The Digital Backlash: Pakistan’s Broken Pledge on Gender Equality

By Hija Kamran

Thirty years ago, Pakistan signed onto the Beijing Declaration and Platform for Action, committing to an ambitious vision of gender equality. Fast forward to today, and that vision remains just that – a vision – hindered by a political landscape that silences dissent, a digital ecosystem that amplifies inequality, and a regulatory regime that prioritises control over empowerment.

Adopted at the Fourth World Conference on Women in Beijing in 1995, the BPfA wasn’t just a document – it was the culmination of years of movement-building, cross-border solidarity, and relentless advocacy of women’s rights groups. It set out a bold vision for gender justice, rallying 189 UN member states around 12 critical areas of concern.

Source: UN

A landmark document that has stood the test of time, the BPfA remains just as relevant today as it was 30 years ago. But while its core principles endure, the world has changed, bringing new challenges, technologies, and power dynamics that demand a revision of its framework to reflect today’s realities.
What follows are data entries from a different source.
Simulation summary

Calculations on In substituting for Si at an intrinsic stacking fault (ISF) on (111) in elemental silicon (Si) (Fd-3m, cubic) (charge state -1) with HSE06 on r²SCAN geometries (VASP) (remark: not checked against measurements) yield a segregation energy (on the site nearest the fault plane, negative if bound) of -0.106 eV.
With r²SCAN, we obtain for Mo-site Cd at the energy barrier top for 1/2[1-11] shear on (110) in molybdenum (Mo) (Im-3m, cubic) (remark: not checked against measurements) a segregation energy (on the site nearest the fault plane, negative if bound) of -0.760 eV and a change in the fault energy per 1% of sites (estimated for a dilute random solution) of -32.2 mJ/m².
With PBEsol on rescaled r²SCAN geometries (VASP), we obtain for germanium occupying the carbon site at a triple Shockley fault with (5,3) stacking on the (0001) plane of carborundum (SiC) (P63mc, hexagonal) (4H stacking, Zhdanov indices ordered towards the Si face, total charge 0 e) (remark: not checked against measurements) a segregation energy (on the site nearest the fault plane, negative if bound, from the bulk's cubic site) of 0.007 eV and a segregation energy (on the lowest site near the fault, negative if bound, from the bulk's cubic site) of -0.002 eV.
With HSE06 on r²SCAN geometries, we obtain for interstitial Li at the coherent twin boundary on (111) in ZnSe (F-43m) (a rotation twin, charge +1) (remark: not checked against measurements) a segregation energy (on the lowest site in the fault, negative if bound, from the side of the polar fault on which the guest's energy is lower) of 0.000 eV and a segregation energy (on the lowest site near the fault, negative if bound, from the side of the polar fault on which the guest's energy is lower) of -0.004 eV.
With HSE06 on r²SCAN geometries, we obtain for interstitial Na at the (110) antiphase boundary in indium monoarsenide (InAs) (F-43m, cubic) (laterally displaced from the ideal structure, net charge +1 e (e > 0)) (remark: not checked against measurements) a segregation energy (on the lowest site in the fault, negative if bound) of 0.075 eV and a segregation energy (on the lowest site near the fault, negative if bound) of -0.020 eV.
With RPBE on r²SCAN geometries, we obtain for Sb solute atom at an Ru lattice site near the I2 SF on (0001) of elemental ruthenium (Ru) (P63/mmc, hexagonal) (remark: not checked against measurements; the reference site may not be converged) a segregation energy (on the site nearest the fault plane, negative if bound) of -0.775 eV.
With r²SCAN, we obtain for the Sc monovacancy at the SISF on (111) in scandium trialuminide (Al3Sc) (Pm-3m, cubic) (one half-crystal displaced by 1/3[-1-12] relative to the other) (remark: not checked against measurements) a segregation energy (on the site nearest the fault plane, negative if bound) of -0.340 eV.
With PBEsol on r²SCAN geometries, we obtain for In substituting for Rh at an intrinsic stacking fault (ISF) on (111) in elemental rhodium (Rh) (Fm-3m, cubic) (remark: not checked against measurements) a segregation energy (on the site nearest the fault plane, negative if bound) of -0.125 eV.
Calculations on substitutional Os solute on the W site at a coherent (112) twin boundary in wolfram (W) (Im-3m, cubic) with RPBE on r²SCAN geometries (remark: not checked against measurements) yield a segregation energy (on the site nearest the fault plane, negative if bound) of -0.430 eV and a segregation energy (on the lowest site near the fault, negative if bound) of -0.520 eV.
Calculations on Ta substituting for Ni at the (112) antiphase boundary in nickel monoaluminide (NiAl) (Pm-3m, cubic) (one half-crystal displaced by 1/2[11-1] relative to the other) with PBEsol on r²SCAN geometries (remark: not checked against measurements; may be too low, as whole planes slid) yield a segregation energy (on the site nearest the fault plane, negative if bound) of -1.327 eV.
With PBEsol on r²SCAN geometries, we obtain for silicon on a titanium site at a coherent twin boundary on (111) passing through the cation plane in titanium(III) nitride (TiN) (Fm-3m, cubic) (remark: not checked against measurements; the reference site may not be converged) a segregation energy (on the site nearest the fault plane, negative if bound) of 1.801 eV and a segregation energy (on the lowest site near the fault, negative if bound) of -0.158 eV.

Gender equality in 2025 isn’t just about political representation or economic opportunity; it’s also about digital rights, online safety, and the growing influence of technology in shaping freedoms and oppressions alike.

As authoritarian regimes tighten their grip on power and roll back civil liberties, the conversation around gender equality and justice is shifting. The patriarchal governance models they uphold aren’t just incidental – they are deliberate, reinforcing anti-rights and anti-gender agendas that make public spaces increasingly unsafe for women and gender minorities. These are the very groups the BPfA was meant to protect, yet its vision cannot be fully realised unless we confront these evolving threats head-on. Revisiting our approach is no longer optional; it’s essential. The world has changed, and so must our strategies to defend and advance gender justice in an era of shrinking freedoms.
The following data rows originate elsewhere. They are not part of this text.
Simulation summary

ReW2O9 (P-3m1) (+1.6% (0001) biaxial strain) was studied in PBEsol, where its strain along the (0001) plane normal equals -1.922 %.
Sb2S3 (R-3m) (-0.5% (0001) biaxial strain) was studied in PBE+D3(BJ), where its strain along the (0001) plane normal equals 0.505 %.
ordered W0.75Mo0.25S2 (P-6m2) (+0.75% (0001) biaxial strain) was studied in PBE+D3(BJ), where its strain along the (0001) plane normal equals -0.241 %.
Within LDA, AlGaAsSb (P3m1) (+2% (0001) biaxial strain) is found to have a strain along the (0001) plane normal of -0.840 %.
CuCo2 (P-3m1) (-1% (0001) biaxial strain) was studied in PBEsol, where its strain along the (0001) plane normal equals 0.578 %.
Within PBEsol, calcite-type VBO3 (+1.2% (0001) biaxial strain) is found to have a strain along the (0001) plane normal of -1.352 %.
ordered MoSe0.25Te1.75 (P3m1) (+1.5% (0001) biaxial strain) was studied in rev-vdW-DF2, where its strain along the (0001) plane normal equals -0.761 %.
Within rev-vdW-DF2, GeY2Sb2Te7 (P3m1) (+3% (0001) biaxial strain) is found to have a strain along the (0001) plane normal of -2.442 %.
Within PBEsol, ordered Zr0.5Ti0.5N (P-6m2) (-1.5% (0001) biaxial strain) is found to have a strain along the (0001) plane normal of 0.751 %.
Within PBE, ordered Sn0.2Ge0.4Si0.4 (R3m) (-2.4% (0001) biaxial strain) is found to have a strain along the (0001) plane normal of 1.581 %.
Within LDA, Ag2SiTeO6 (R3) (+1.2% biaxial strain in the (0001) plane) is found to have a strain along the (0001) plane normal of -1.230 %.
VNb3Ti2N6 (P3m1) (+1% (0001) biaxial strain) was studied in PBEsol, where its strain along the (0001) plane normal equals -1.001 %.
Within PBE+D3(BJ), 3R-NbSe2 (R3m) (-1.5% (0001) biaxial strain) is found to have a strain along the (0001) plane normal of 0.540 %.
CuK5Se3 (P-62m) (-0.75% (0001) biaxial strain) was studied in PBEsol, where its strain along the (0001) plane normal equals 0.040 %.
Within PBE, HgTlPt2Mg2Si2 (P3m1) (+0.8% (0001) biaxial strain) is found to have a strain along the (0001) plane normal of -0.611 %.
ordered In0.5Ga0.5N (R3m) (+2.25% (0001) biaxial strain) was studied in PBEsol, where its strain along the (0001) plane normal equals -1.202 %.
Within r2SCAN, ordered Si0.5Ge0.25Sn0.25 (P3m1) (-1.5% (0001) biaxial strain) is found to have a strain along the (0001) plane normal of 0.944 %.
Within PBEsol, In2CS (R3m) (-2% (0001) biaxial strain) is found to have a strain along the (0001) plane normal of 1.067 %.
Within PBEsol, Y2SSe2 (P-6m2) (+2% biaxial strain in the (0001) plane) is found to have a strain along the (0001) plane normal of -0.335 %.
Within PBE+D3(BJ), BiSb3Te6 (R3m) (-4.5% biaxial strain in the (0001) plane) is found to have a strain along the (0001) plane normal of 4.608 %.
Within PBE, RuCo2NiSi8 (R3m) (+2.25% biaxial strain in the (0001) plane) is found to have a strain along the (0001) plane normal of -1.887 %.
Within LDA, MnCd4S5 (R3m) (-1% (0001) biaxial strain) is found to have a strain along the (0001) plane normal of 0.999 %.
Within PBE+D3(BJ), WNbS2Se2 (P-6m2) (+3% (0001) biaxial strain) is found to have a strain along the (0001) plane normal of -0.925 %.
Within PBE, Al4Ni2CoRu (R-3m) (-1.6% (0001) biaxial strain) is found to have a strain along the (0001) plane normal of 0.956 %.
ordered CdS0.5Se0.5 (P3m1) (-3.6% (0001) biaxial strain) was studied in PBE, where its strain along the (0001) plane normal equals 3.079 %.
Within PBE, ZnCdHfGeO6 (R3) (+1.5% biaxial strain in the (0001) plane) is found to have a strain along the (0001) plane normal of -1.449 %.
Within rev-vdW-DF2, V2SnPtSe8 (P3m1) (+2% (0001) biaxial strain) is found to have a strain along the (0001) plane normal of -2.253 %.
Al2BiLaO6 (R32) (-4.5% (0001) biaxial strain) was studied in PBE, where its strain along the (0001) plane normal equals 2.467 %.
Within PBEsol, NbYBe2Si2 (P-3m1) (-1% (0001) biaxial strain) is found to have a strain along the (0001) plane normal of 0.678 %.
Within PBE, ordered CoSi0.25Ge0.75 (R3) (+3% (0001) biaxial strain) is found to have a strain along the (0001) plane normal of -1.768 %.
SnHfS2Te2 (P3m1) (-0.5% (0001) biaxial strain) was studied in PBE+D3(BJ), where its strain along the (0001) plane normal equals 0.379 %.
Within r2SCAN, Hf6O (P-31c) (+2% (0001) biaxial strain) is found to have a strain along the (0001) plane normal of -1.123 %.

Simulation summary

With MACE-MPA-0 (machine-learned potential), we obtain for the neutral vanadium vacancy (Vac_V) in Hf4VC5 in I4/mmm, No. 139 (relative to the pure elements, supercell of 50 atoms) a defect formation energy of 4.46 eV.
With WC, we obtain for the neutral Si vacancy (V_Si) (site 2 of 4) in Si4C in C2/m, No. 12 (supercell of 30 atoms, under silicon-rich conditions) (remark: doubtful: it includes the strain energy of another functional's geometry) a defect formation energy of 2.12 eV.
With r2SCAN meta-GGA, we obtain for Rh on the Nb site (Rh_Nb) in D022 niobium trialuminide (1-in-9 replacement) a lattice constant a of 3.838 Å, a lattice constant c of 8.497 Å, a mean distance from the doped site to its 12 nearest neighbours of 2.791 Å and a change in volume per atom of -0.761 %.
Calculations on Ga4BP4Sb in R3m with DFT (PBEsol) yield a theoretical band gap of 0.00 eV.
With DFT (PBEsol), we obtain for Ag7Cu3 in P4/mmm, No. 123 an energy of formation of 0.03 eV/atom.
Calculations on Pb5S4Se in I4/m with AM05 yield a hole mass (harmonic mean over directions) of 0.131 m_e.
With HSE06 hybrid DFT, we obtain for As on the B site (As_B) in chalcopyrite CuBS2 (1-in-10 replacement) (remark: doubtful: it includes the strain energy of another functional's geometry) a substitution energy of 3.11 eV.
With DFT (PBEsol), we obtain for YTi2S4I (101) in P4/mmm, No. 123 (film thickness 12.4 Å) a work function of 4.78 eV.
With r2SCAN meta-GGA, we obtain for Ca2Pt3InAl4 in P-4m2, No. 115 a density of states within about 0.4 eV of the Fermi level of 0.439 states/eV per atom.
Calculations on cubic double perovskite barium holmium tantalate (110) (film thickness 5.9 Å) with r2SCAN meta-GGA yield a surface energy of 1.38 J/m2.
Calculations on a neutral O vacancy in Ba5Bi3O in Fmmm (36-atom cell, from the pure elements) with DFT (PBEsol) yield a defect formation energy of 4.80 eV.
Calculations on Mn4IrCoSi2 in P-4m2, No. 115 with DFT (PBEsol) yield a lattice constant a of 4.001 Å and a lattice constant c of 5.659 Å.
With r²SCAN+D4, we obtain for the (100) surface of MgZn5O6 in C2/m (6.4 Å film) an electron affinity of 3.64 eV.
With r2SCAN meta-GGA, we obtain for Hg on the Ga site (Hg_Ga) (site 2 of 2) in CdGa4O7 in C2/c, No. 15 (1-in-8 replacement) a lattice constant a of 13.06 Å, a lattice constant b of 9.184 Å, a lattice constant c of 5.642 Å, a mean distance from the doped site to its 4 nearest neighbours of 2.189 Å and a change in volume per atom of 2.380 %.
Calculations on TaNbAu4 in Cmmm, No. 65 with r²SCAN+SOC yield a volume of 17.0 Å³/atom.
Calculations on Ge substituting for As in a sheet of AsP (12.5% Ge) with HSEsol yield an electron affinity of 4.72 eV.
Calculations on a slab model of the (001) surface of Pt5Ni4 (~8 Å slab cut parallel to {210} of the cubic parent structure, with Au occupying the outermost Ni sites) with HSE06 hybrid DFT (remark: doubtful) yield a work function of 5.03 eV.
Calculations on a slab model of the (110) surface of CrMnIrSi (around 8 angstroms thick, outermost chromium swapped out for vanadium) with SOGGA (remark: doubtful) yield a work function of 4.66 eV.
With HSE06 hybrid DFT, we obtain for neutral Nb on the Ru site (Nb_Ru) in Nb6RuIn in Pm-3, No. 200 (supercell of 32 atoms) a density of states within about 0.4 eV of the Fermi level of 0.552 states/eV per atom.
With MACE-MPA-0 (machine-learned potential), we obtain for V substituting for Zr (site 3 of 3) in Zr3TaWC5 in R3m (1 in 12) (remark: doubtful: the result may have an error that comes from the set-up or the analysis) a substitution energy of 1.45 eV.
With PET-MAD-S 1.6 (machine-learned potential), we obtain for Pb3S2Se in P21/m, No. 11 a lowest optical phonon at the zone centre (negative if imaginary) of 29.34 cm⁻¹.
Calculations on neutral Sc on the Pt site (Sc_Pt) (site 2 of 4) in Ca2ScPt7P3 in I-4m2, No. 119 (relative to the pure elements, supercell of 26 atoms) with DFT (PBEsol) yield a defect formation energy of 0.59 eV.
With BEEF-vdW, we obtain for Nb on the Ti site (Nb_Ti) in TiRhZn in P-3m1, No. 164 (1-in-12 replacement) (remark: doubtful: it includes the strain energy of another functional's geometry) a substitution energy of 0.89 eV.
Calculations on I on the S site (I_S) in NbS (niobium monosulfide) in P-3m1, No. 164 (1-in-18 replacement) with DFT (PBEsol) yield a density of states within about 0.4 eV of the Fermi level of 0.623 states/eV per atom.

As I argue in my Expert Paper to UN Women titled, “Charting the Future: Revisiting Beijing's Commitments in the Digital Era”, it is crucial for gender justice advocates as well as the governments to ask, “How would you draft the Beijing Declaration and Platform for Action if you were writing it today?”

One immediate step forward is recognising the undeniable influence of our digital realities. In a world of hyper-digitisation, the boundaries between online and offline life have disappeared – what happens in one sphere inevitably shapes the other. From surveillance, harassment and censorship to state and patriarchal violence to limited access and agency, the digital realm is both a reflection of and a frontline for gender justice. Any meaningful gender equality agenda must do more than just acknowledging this. It must embed the digital justice agenda at its core, ensuring that the advocacy for rights extends to the very platforms and technologies that shape our daily lives.

Pakistan’s Outlook of Gender Equality

Pakistan’s commitment to gender equality under the Beijing Declaration and Platform for Action took shape in 1998 with the introduction of its first National Plan of Action for Women. This laid the groundwork for the establishment of the National Commission on the Status of Women (NCSW) in 2000 – a statutory body tasked with monitoring government efforts on gender equality, advocating for women’s empowerment, and fostering collaboration with civil society, private sector, and international partners. The 2002 National Policy for Development and Empowerment of Women, along with the Gender Policy Framework in 2022 which marked another milestone, acknowledging gender-based violence as a systemic issue in Pakistan’s deeply patriarchal society and outlining policy-level strategies to combat it. On paper, these initiatives aimed to create an inclusive, safer and more enabling environment for women, but the reality on the ground has often told a different story.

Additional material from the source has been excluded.